Google Motion Stills
Google’s tool for creating smooth cinemagraph-style looping GIFs with your camera is now available on Android, and it works like a charm. The app defaults to shooting three second loops, which are stabilized to almost gimbal-like smoothness. If you want to shoot something longer, you can combine multiple clips together. You can also export your results as a video if you want a higher quality option.
Then there’s another mode called “Fast Forward,” which is basically Google’s take on a hyperlapse. If you’re looking to try new things with your camera, this is a great place to start.
There are now a bunch of different apps for applying art-style filters to your photos, but I’m yet to see that offers effects as tasteful as Porta’s. They work especially well on landscapes and urban scenes, but they look pretty neat on portraits as well. You’ll want to fiddle with the sliders a bit to get just the right filter strength to suit your pictures, but it’s easy to get the hang of, and generate some high-quality results.
Linux CLI Launcher is an unusual app launcher that turns your regular Android phone into a full-fledged command line interface.
The quirky app essentially replaces the standard icon-based interface with command lines, which means that – much like in the Linux terminal – you will actually have to type out full commands to start apps and maneuver through your device.
Besides full support for native Android and Linux commands, the app also features a handy ‘aliases’ functionality that lets you create your own shortcuts to effortlessly open apps. It additionally comes with built-in ‘suggestions’ to help you compose commands in the proper format. And kinda like Linux, it’s free.
Notification History Log
Mobile notifications can be annoying, but sometimes, they make light work of triaging your email, messaging services, and other apps. In case you’re in the habit of clearing them before you’ve had a chance to see what they’re about, Notification History Log is for you.

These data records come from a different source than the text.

Relaxed structures: WAl4

Biaxial strain was applied to WAl4 in the (100) plane. Positive strain is tensile. Indices refer to the conventional cell of the ordered crystal (I4/m). On the tetragonal axes of the simpler crystal in which Al and W aren't told apart, (100) is of the type {210}. The atoms and the rest of the lattice relaxed, so that the only stress is the imposed one.

WAl4 (I4/m), relaxed in PBE (GPAW):
{"group": "I4/m", "cell": {"a": 6.568, "c": 3.586}, "sites": [["Al", "8h", 0.1095, 0.2974, 0], ["W", "2b", 0, 0, 0.5]]}

WAl4 (I4/m), -2.4% biaxial strain in the (100) plane, relaxed in PBE (GPAW) (doubtful: the cells may differ in a second way, such as a distortion that only some of them made, so their differences needn't come from the stated change):
{"group": "C2/m", "cell": {"a": 9.232, "b": 3.499, "c": 6.411, "beta": 132.66}, "sites": [["Al", "4i", 0.1066, 0, 0.4074], ["Al", "4i", 0.2062, 0.5, 0.8143], ["W", "2b", 0, 0.5, 0]]}

WAl4 (I4/m), -1.2% biaxial strain in the (100) plane, relaxed in PBE (GPAW) (doubtful: the cells may differ in a second way, such as a distortion that only some of them made, so their differences needn't come from the stated change):
{"group": "C2/m", "cell": {"a": 9.271, "b": 3.542, "c": 6.489, "beta": 133.63}, "sites": [["Al", "4i", 0.1081, 0, 0.4079], ["Al", "4i", 0.2052, 0.5, 0.814], ["W", "2b", 0, 0.5, 0]]}

WAl4 (I4/m), +1.2% biaxial strain in the (100) plane, relaxed in PBE (GPAW) (doubtful: the cells may differ in a second way, such as a distortion that only some of them made, so their differences needn't come from the stated change):
{"group": "C2/m", "cell": {"a": 9.184, "b": 3.629, "c": 6.414, "beta": 133.64}, "sites": [["Al", "4i", 0.1093, 0, 0.4103], ["Al", "4i", 0.2047, 0.5, 0.8141], ["W", "2b", 0, 0.5, 0]]}

WAl4 (I4/m), +2.4% biaxial strain in the (100) plane, relaxed in PBE (GPAW) (doubtful: the cells may differ in a second way, such as a distortion that only some of them made, so their differences needn't come from the stated change):
{"group": "C2/m", "cell": {"a": 9.151, "b": 3.672, "c": 6.321, "beta": 132.7}, "sites": [["Al", "4i", 0.109, 0, 0.4118], ["Al", "4i", 0.2062, 0.5, 0.8156], ["W", "2b", 0, 0.5, 0]]}

WAl4 (I4/m), +2.4% biaxial strain in the (100) plane, other dimensions held, relaxed in PBE (GPAW):
{"group": "C2/m", "cell": {"a": 9.4, "b": 3.672, "c": 6.568, "beta": 134.32}, "sites": [["Al", "4i", 0.1108, 0, 0.8126], ["Al", "4i", 0.2055, 0.5, 0.5953], ["W", "2b", 0, 0.5, 0]]}
Ti 12.036 2.685 12.233
Ti 1.333 4.018 12.227
Ti 3.996 5.34 12.219
Ti 13.351 6.672 12.236
Ti 2.662 8.008 12.217
Ti 9.361 8.027 12.227
Ti 3.987 12.007 12.231
N 4.693 0.626 12.307
N 11.396 0.694 12.26
N 0.681 2.011 12.348
N 10.035 3.328 12.29
N 3.323 3.366 12.299
N 8.665 6.052 12.307
N 4.641 7.331 12.255
N 0.679 8.656 12.308
N 7.365 8.689 12.304
Ti 8.027 10.673 12.348
N 5.983 11.326 12.302
N 12.686 11.387 12.285
N 8.69 12.694 12.255
Ti 2.677 1.346 12.383
Ti 9.339 1.345 12.381
N 7.353 1.993 12.4
Ti 5.351 2.658 12.405
Ti 8.023 4.025 12.42
N 6.001 4.677 12.365
N 12.695 4.679 12.365
Ti 10.691 5.347 12.379
N 1.999 6.008 12.362
Ti 6.671 6.696 12.382
N 11.357 7.354 12.353
Ti 5.344 9.347 12.367
Ti 12.027 9.368 12.388
N 3.325 10.008 12.357
N 10.027 10.027 12.365
Ti 1.325 10.675 12.401
Ti 10.688 12.037 12.382
N 2.006 12.687 12.369
Ti 6.689 13.317 12.425
H 12.729 2.356 14.328
O 7.914 10.904 14.317
O 9.682 1.127 14.391
O 2.993 1.47 14.387
O 4.983 2.503 14.402
O 8.383 4.258 14.432
O 10.382 5.262 14.364
O 6.29 6.948 14.399
O 5.304 8.956 14.392
O 12.324 9.542 14.386
O 0.979 10.52 14.43
O 10.743 12.521 14.41
O 6.843 12.864 14.463
H 0.137 0.209 14.663
C 10.631 0.374 14.768
H 3.806 5.803 14.834
H 2.891 7.341 14.769
C 5.51 7.813 14.901
C 4.001 1.958 14.988
H 11.152 2.99 14.952
C 9.352 4.85 14.989
C 13.328 10.009 15.005
C 7.353 11.822 14.981
C 12.04 2.408 15.186
C 3.461 6.666 15.419
C 12.972 0.147 15.629
C 11.709 0.991 15.666
H 12.761 12.46 15.826
H 12.612 2.95 15.944
H 8.015 6.899 15.941
H 9.747 7.274 16.054
C 4.646 7.388 16.085
H 2.775 6.289 16.181
H 12.943 7.691 16.223
H 3.626 9.295 16.233
H 1.306 8.109 16.27
H 0.32 0.521 16.369
O 0.495 5.219 16.407
H 5.695 5.535 16.43
H 7.188 9.455 16.4
H 5.193 11.145 16.425
H 6.095 1.351 16.54
C 3.992 1.938 16.501
H 2.203 3.176 16.503
C 9.282 5.191 16.468
C 8.931 6.694 16.492
C 13.335 9.822 16.517
H 8.834 10.071 16.538
C 7.31 11.624 16.491
H 3.554 13.143 16.54
H 3.719 4.097 16.586
H 11.419 5.533 16.616
H 11.207 9.407 16.639
H 7.265 4.44 16.656
C 0.328 8.335 16.695
H 1.996 10.6 16.725
H 7.985 0.323 16.783
H 2.17 0.826 16.825
H 9.266 12.461 16.84
H 5.55 12.837 16.779
H 5.809 3.043 16.867
C 3.213 3.191 16.917
C 4.127 8.576 16.882
C 7.804 10.227 16.863
C 3.234 0.71 17.016
C 5.419 2.043 17.038
C 5.359 6.401 16.998
H 11.612 11.095 16.956
C 5.87 11.819 16.956
C 11.184 1.063 17.109
C 11.942 10.065 17.102
C 8.233 12.673 17.117
H 10.231 1.594 17.152
H 8.499 3.296 17.157
H 10.906 3.956 17.23
C 8.22 4.352 17.162
C 10.63 5.008 17.152
C 1.03 10.675 17.22
H 0.752 11.727 17.255
H 4.944 9.086 17.395
H 11.045 0.067 17.53
H 6.228 6.858 17.475
H 8.802 7.017 17.528
H 3.419 8.223 17.634
H 11.91 1.599 17.725
H 4.67 6.068 17.776
H 0.354 8.1 17.76
H 7.759 10.106 17.948
H 3.137 3.225 18.005
H 5.791 11.613 18.026
H 3.377 0.618 18.094
H 5.429 1.849 18.113
Ru 0.676 5.09 18.116
H 8.106 4.674 18.199
H 10.577 5.411 18.164
H 11.964 9.858 18.174
H 1.142 10.326 18.248
H 8.157 12.633 18.206
O 2.252 5.63 18.517
O 0.425 3.456 18.559
O 12.903 6.077 18.925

This clever little app lets you retrieve past notifications and search through them to find an alert you’ve been looking for. I like how it lets me clear clutter off my phone’s interface, while also giving me more control over which apps’ notifications I actually look at.
Material Notification Shade
This free app is a flexible replacement for your notification shade; it not only skins the bar and alerts, but also lets you expand them as you would with stock Android. You can also move around the toggles for functions like Wi-Fi and mobile data.
It’s a small, but essential fix for a problem that quickly gets out of hand: my inbox is overflowing with pitches and it’s awfully hard to stay on top of it. Digital clutter can be exhausting, even when you’re not dealing with it – so helpful apps like this are a godsend.